Federal Court of Australia
Crafted Furniture Pty Ltd v Rugged Luxe Pty Ltd (Administrators Appointed) [2021] FCA 1278
ORDERS
STEWART J | |
DATE OF ORDER: |
THE COURT ORDERS THAT:
1. Paragraphs 1 to 4 of the interlocutory process filed on 13 October 2021 be dismissed.
2. Each party to bear their own costs.
3. The administrators’ costs to be costs in the administration of the defendant.
Note: Entry of orders is dealt with in Rule 39.32 of the Federal Court Rules 2011.
(Delivered ex tempore)
STEWART J:
Introduction
1 On an urgent basis, the applicant, Crafted Furniture Pty Ltd, seeks the appointment of provisional liquidators to the first respondent company, Rugged Luxe Pty Ltd (administrators appointed), under s 472(2) of the Corporations Act 2001 (Cth).
Background
2 The chronology of pertinent events is as follows.
3 Rugged was incorporated in January 2018, with its sole director and shareholder since that date being Justin Burden.
4 In January 2019, a commercial relationship commenced between Crafted and Rugged. That developed so that from about mid-2019 there was a licence arrangement between the companies whereby Rugged marketed and sold furniture on the retail market which it sourced from Crafted as a wholesaler. Rugged did this through Crafted-branded retail stores in, first, Bayswater Road, Rushcutters Bay, and, later, Pacific Highway, Crows Nest. In July 2020, the lease on the Rushcutters Bay store was terminated whereafter Rugged opened a new store in Oxford Street, Paddington.
5 The floor stock in the stores, which I understand to have been there for retail marketing purposes so that customers could see the stock and thereafter make their orders which would be supplied by Crafted, consisted of products exclusively supplied by Crafted.

## WHAT IS REQUIRED
According to the judgment on Crafted Furniture and Rugged Luxe, on which street and in which suburb did Rugged open a new store after the Rushcutters Bay lease was terminated?

## DATA SHOWN
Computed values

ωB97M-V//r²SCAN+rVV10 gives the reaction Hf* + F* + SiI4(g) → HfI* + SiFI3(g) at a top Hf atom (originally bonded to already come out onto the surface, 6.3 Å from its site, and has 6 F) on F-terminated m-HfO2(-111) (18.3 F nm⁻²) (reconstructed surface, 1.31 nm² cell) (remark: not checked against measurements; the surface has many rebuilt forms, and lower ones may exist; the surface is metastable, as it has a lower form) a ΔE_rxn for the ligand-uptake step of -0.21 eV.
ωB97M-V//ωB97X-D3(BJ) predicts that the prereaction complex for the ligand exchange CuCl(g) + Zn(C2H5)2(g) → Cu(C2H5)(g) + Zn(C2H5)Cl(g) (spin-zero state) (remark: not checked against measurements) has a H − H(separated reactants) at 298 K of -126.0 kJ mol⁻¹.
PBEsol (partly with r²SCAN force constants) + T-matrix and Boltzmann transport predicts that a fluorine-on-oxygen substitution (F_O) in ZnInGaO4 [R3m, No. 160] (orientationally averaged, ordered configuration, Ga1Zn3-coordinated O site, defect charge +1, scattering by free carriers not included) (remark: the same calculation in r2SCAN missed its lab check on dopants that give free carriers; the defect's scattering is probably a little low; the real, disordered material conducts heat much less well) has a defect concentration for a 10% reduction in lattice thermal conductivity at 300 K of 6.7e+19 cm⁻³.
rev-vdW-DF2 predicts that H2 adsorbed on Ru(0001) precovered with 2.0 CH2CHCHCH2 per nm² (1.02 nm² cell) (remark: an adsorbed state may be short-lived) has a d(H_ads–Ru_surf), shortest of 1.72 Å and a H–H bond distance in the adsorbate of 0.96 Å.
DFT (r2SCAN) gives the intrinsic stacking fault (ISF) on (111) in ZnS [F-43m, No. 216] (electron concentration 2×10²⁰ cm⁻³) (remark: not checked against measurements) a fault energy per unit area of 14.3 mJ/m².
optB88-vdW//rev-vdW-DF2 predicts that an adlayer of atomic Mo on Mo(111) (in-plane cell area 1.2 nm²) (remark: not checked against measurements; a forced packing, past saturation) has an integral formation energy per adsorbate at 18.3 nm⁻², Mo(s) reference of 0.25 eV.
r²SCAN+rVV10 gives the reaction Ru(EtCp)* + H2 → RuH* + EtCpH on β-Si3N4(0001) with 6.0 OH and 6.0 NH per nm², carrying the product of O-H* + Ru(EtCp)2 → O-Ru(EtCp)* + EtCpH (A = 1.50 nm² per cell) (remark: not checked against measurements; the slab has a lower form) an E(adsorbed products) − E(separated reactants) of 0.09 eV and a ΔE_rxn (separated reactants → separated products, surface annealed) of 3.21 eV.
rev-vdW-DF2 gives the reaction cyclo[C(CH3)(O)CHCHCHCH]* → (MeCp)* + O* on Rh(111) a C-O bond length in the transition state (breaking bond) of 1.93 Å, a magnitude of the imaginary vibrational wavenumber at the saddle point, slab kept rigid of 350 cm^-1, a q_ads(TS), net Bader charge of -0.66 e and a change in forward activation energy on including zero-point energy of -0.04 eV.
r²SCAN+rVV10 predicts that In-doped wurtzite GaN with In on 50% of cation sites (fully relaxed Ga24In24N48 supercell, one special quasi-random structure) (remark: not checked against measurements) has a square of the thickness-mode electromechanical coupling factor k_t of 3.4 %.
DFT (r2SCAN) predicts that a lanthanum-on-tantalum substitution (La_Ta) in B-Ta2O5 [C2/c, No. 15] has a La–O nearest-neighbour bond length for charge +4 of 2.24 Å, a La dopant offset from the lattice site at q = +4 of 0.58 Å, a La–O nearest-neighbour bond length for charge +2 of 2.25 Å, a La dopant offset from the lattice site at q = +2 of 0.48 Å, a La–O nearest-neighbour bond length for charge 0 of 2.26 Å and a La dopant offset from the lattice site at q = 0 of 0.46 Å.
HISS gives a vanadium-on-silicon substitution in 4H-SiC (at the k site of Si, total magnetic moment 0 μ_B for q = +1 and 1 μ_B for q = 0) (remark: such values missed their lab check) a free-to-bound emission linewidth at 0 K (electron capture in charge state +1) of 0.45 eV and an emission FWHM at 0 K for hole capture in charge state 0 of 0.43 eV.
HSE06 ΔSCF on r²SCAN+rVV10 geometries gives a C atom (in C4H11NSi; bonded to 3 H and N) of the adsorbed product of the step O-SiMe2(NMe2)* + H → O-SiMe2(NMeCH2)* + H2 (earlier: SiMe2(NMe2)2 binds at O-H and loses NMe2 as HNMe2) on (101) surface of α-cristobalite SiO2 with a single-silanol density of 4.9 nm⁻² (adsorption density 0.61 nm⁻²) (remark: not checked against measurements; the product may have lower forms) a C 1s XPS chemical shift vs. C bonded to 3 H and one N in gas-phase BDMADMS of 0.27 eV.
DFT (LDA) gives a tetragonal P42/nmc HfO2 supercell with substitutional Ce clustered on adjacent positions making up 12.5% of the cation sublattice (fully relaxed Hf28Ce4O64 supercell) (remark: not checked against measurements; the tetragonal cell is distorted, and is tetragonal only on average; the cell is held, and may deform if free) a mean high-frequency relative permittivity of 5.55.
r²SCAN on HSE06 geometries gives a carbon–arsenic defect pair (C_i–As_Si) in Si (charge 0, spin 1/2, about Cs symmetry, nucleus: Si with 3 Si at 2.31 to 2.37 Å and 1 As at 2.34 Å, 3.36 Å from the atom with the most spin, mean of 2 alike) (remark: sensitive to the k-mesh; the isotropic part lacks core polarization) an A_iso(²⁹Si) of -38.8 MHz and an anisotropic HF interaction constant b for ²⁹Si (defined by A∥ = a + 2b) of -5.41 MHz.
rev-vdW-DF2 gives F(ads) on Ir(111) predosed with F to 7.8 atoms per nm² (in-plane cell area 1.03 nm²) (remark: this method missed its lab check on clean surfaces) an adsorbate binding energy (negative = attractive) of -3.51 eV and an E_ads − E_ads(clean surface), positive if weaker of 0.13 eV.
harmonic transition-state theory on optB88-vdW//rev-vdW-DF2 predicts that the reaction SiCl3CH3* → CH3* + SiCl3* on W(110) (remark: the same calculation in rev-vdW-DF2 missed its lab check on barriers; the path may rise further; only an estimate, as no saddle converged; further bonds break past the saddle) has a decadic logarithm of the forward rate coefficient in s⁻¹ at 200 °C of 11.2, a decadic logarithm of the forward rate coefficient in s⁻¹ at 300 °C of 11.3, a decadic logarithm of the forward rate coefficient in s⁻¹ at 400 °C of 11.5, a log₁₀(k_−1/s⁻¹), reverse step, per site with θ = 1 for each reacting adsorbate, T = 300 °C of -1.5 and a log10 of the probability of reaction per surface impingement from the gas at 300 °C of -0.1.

## EXERCISE RESULT
Oxford Street, Paddington